Romuva & Anti-Semitism email

Alas, it is precisely words and attitudes like AT's that have besmirched the name of Lithuania. It is deeply saddening to confront such myopic and retro expression in a Romuvan forum. I am uncertain whether it was indeed the "open-mindedness of the ancient faith that has made it easy to cajole pagans into converting," as Martynas wonders, but I applaud his greatly more balanced and reasoned response as commensurate with that "open-mindedness" that many of us do indeed uphold. We are Romuvans because we are not Christians, not Jews and not Muslims - holding to a more organic understanding of deity and affirming the dimensionality of the divine as opposed to an a priori consciousness to space and time. In our case, this understanding is one that penetrates our ethnic roots as something cultural, valuable and meaningful. The "blood" connection is in some more noble sense incidental. It may be `real', we may even honour it, but the beauty of Romuva and its sacred ethos reaches beyond any and all tribal origins.

It is not a question of counting numbers. We have ALL been wronged, and at the same time we have ALL wronged. None of us is exempt from the matrix of wrongdoing. That is a given. The choice therefore before all of us is either to remain in an imbecilic mind-set and sink into a morass of tit-for-tat, tally all the wrongs that `they' have committed against us and seek to obliterate all those that we are certain have wronged us, or to endeavour to become beacons of a possible alternative that is securely confident enough in its own ancestral richness to work with others cooperatively despite our differences and negative histories. Romuva cannot be an enclave within the world we have today and will increasingly have tomorrow. The time for private bastions and even `racial purity' is over. Instead, Romuva can be - and for some of us already is - a light that connects us with our own niche in the foundation of humanity and allows us to dialogue and work with others - all others - for a world better than any we have had in our collective past and one that will be a true gift to our children and our children's children.

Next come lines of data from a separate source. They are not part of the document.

1. ZrTlAl2As3Se [Pm]: ML-HSE estimated electronic band gap 0.6 eV
2. Ag2SiS3(001) (P21/c)/ScAlN2(010) (Pmc21) [wurtzite (10-10)] heterostructure: ML-r²SCAN+rVV10 with HSE06 band edges VBO (Ag2SiS3 − ScAlN2) -0.2 eV
3. non-crystalline silicon yttrium tantalum oxynitride (Si0.76Y0.14Ta0.1O1.344N0.424): ML-HSE (remark: a learned potential made the glass) estimated energy gap including band tails 4.1 eV
4. CaY7Mn7ThO24 [P1], (001) slab: ML-r²SCAN ionization energy 4.0 eV
5. Co5Al [C2/m], (100) surface: ML-RPBE E_ads(H) from RPBE -0.5 eV
6. Cd5P2Cl4 [Cm]: ML-r²SCAN+rVV10 modulus of elasticity in shear 9 GPa
7. Ba3SiO5(110) (I4/mcm)/InGaAs2(001) (P-4m2) [zincblende (100)] heterostructure: ML-r²SCAN+rVV10 with HSE06 band edges VBO (Ba3SiO5 − InGaAs2) -2.2 eV
8. TaGa2Si (tantalum gallium silicide) [I4/mmm]: ML-r²SCAN estimated electronic band gap 0.0 eV
9. non-crystalline Ge0.36Te0.36Sn0.17Se0.11: ML-r²SCAN+rVV10 (remark: a learned potential made the glass) dens. 5.6 g/cm3
10. Sr2IrS4 (strontium iridium sulfide) [P-62m], (10-10) slab: ML-RPBE E_ads(O) from RPBE 1.0 eV
11. LaSc0.25Al0.75O3/Ba0.5Pb0.5Hf0.75Ti0.25O3 heterojunction, pseudomorphic on LaGaO3(001): an ML model of a dielectric-dependent hybrid+SOC (remark: this method failed a lab check) CBO (Ba0.5Pb0.5Hf0.75Ti0.25O3 − LaAl0.75Sc0.25O3) -1.8 eV
12. Ba5Cr5Ir4Pt6Au5 [I-4]: ML-r²SCAN estimated electronic band gap 0.0 eV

The ATs exist - both within our community and without and, to some extent, within each of us as well. Their's is not the voice we wish to cultivate. They will continue to rant and rave and spew uncomely venon, but let us not allow them to prevent our vision and efforts to be better than we already are. I do not know what role, if any, that our native spirituality might have played in the unsavoury doings that some Lithuanians committed during the pogroms of the second world war, but to be mature and thereby able to progress and grow we must face soberly and honestly these more unpraiseworthy actions that occurred in our homeland. If we are to change for the future, we must acknowledge the past as it was and not as we might wish it to have been. In that way, we can marginalise the ATs in our midst and surpass them. If Sue is a "genocidal apologist," I stand proudly with her, and I do this as a Romuvan and a Lithuanian.